The state government has justified the move by citing a law made by the previous government to ban non-Hindus from having stores in temple premises.
The rule comes under the Karnataka Hindu Religious Institutions and Charitable Endowments Act, 1997.
The rule says that “No property, including land, building or sites situated near the premises shall be leased to non-Hindus.”
Temple fairs are annual celebrations of a religious place that represents the culture and traditions of specific areas.
Temple fairs are annual events to pay obeisance to the local deities in an area.
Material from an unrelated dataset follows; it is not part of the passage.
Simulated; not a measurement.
{"formula": "Ta5CrRu4", "space_group": "P4/mmm", "property": "magnetic moments under pressure", "method": {"name": "r²SCAN, from cells of slightly less and more volume with the shape and atoms relaxed, at 0 K", "program": "dft", "known_error": "In our tests of r²SCAN on three strongly magnetic metals, the net moment's fall with pressure was within 12% of the measured one in two of them, but three times too small in YFe₂, and in 29 crystals whose d ln m/d ln V was 1 or more, another meta-GGA found no magnetic order in half, and typically differed by a factor of two in the rest."}, "notes": ["The values leave out spin–orbit coupling.", "The remaining notes are on the crystal's structure and ground state.", "r²SCAN puts the magnetic metals Cr, Fe and Co too low in energy beside many of their compounds, so one that has been made can seem unstable, most of all where that element is among its competing phases."], "caution": "The crystal's structure or ground state is in some doubt; see the notes after the results.", "values": {"log_moment_slope_with_log_volume": -2.94, "hydrostatic_bulk_modulus_GPa": 256}, "structure": {"cell": {"a": 3.087, "c": 16.303}, "sites": [["Ta", "1a", 0, 0, 0], ["Ta", "2g", 0, 0, 0.206], ["Ta", "2g", 0, 0, 0.4086], ["Cr", "1d", 0.5, 0.5, 0.5], ["Ru", "2h", 0.5, 0.5, 0.1134], ["Ru", "2h", 0.5, 0.5, 0.3056]], "relaxed_in": "r²SCAN", "starting_structure": "a calculated one from the Alexandria database"}, "ground_state": {"method": "r²SCAN", "program": "dft", "energy_above_hull_meV_per_atom": 44, "magnetic_order": "ferromagnetic", "kind_of_order_is_decided_in_this_method": false}, "notes_on_the_results": {"notes": ["With 2% less and more volume (steps of 0.02 in ln V), and the shape and atoms relaxed, in the same magnetic order, the pressure changes by +5.35 and −4.90 GPa, which is a bulk modulus of 256 GPa. Each 1% of volume changes a by 0.31% and c by 0.39%.", "The integral of the spin density's size, which is 0.07 μB per atom, changes by +5.36% when squeezed and by −6.41% when stretched, so d ln m/d ln V is −2.94. The net moment changes by +0.039 and −0.045 μB per formula unit.", "The remaining notes are on the crystal's structure and ground state.", "The magnetic order is undecided, since the lowest states are too close to rank with confidence. DFT often gives a metal weak moments that the real one lacks, so this one's may not be real."]}, "run_times": {"this_property": ["r²SCAN relaxation in a fixed cell, 7 runs (10 atoms, 576 k-points, spin-polarised): from 15 s (2 steps) to 68 s (5 steps) on 16 vCPUs, summing to 4.2 min."]}}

They are social as well as religious events.
Some fairs are held as per religious norms and traditions but others are mostly social gatherings with less stress on religious procedure.
Importance of temple fairs
Temple fairs act as melting pot of local culture, a place to socialise and a change for villagers from the rigours of their agricultural lives.
It provides opportunity for people living in urban places to visit their villages and connect to their roots.
Temple fairs have been the patrons of cultural events such as Kambala (cattle races), Yakshagana (dance theatre) or Bayalaata (open-air theatre).
Start of economic boycott
The economic boycott of Muslims started as a backlash after several Muslim vendors stopped buying fish from Hindu fisher folks for participating in a rally to stop illegal cow slaughter.
Several temple committees have banned Muslim vendors after a call given by right-wing groups while others have resisted it.
Economic boycott as an issue should apply to both Hindus and Muslims. The state government should step in to prevent economic boycott of both Muslims and Hindus.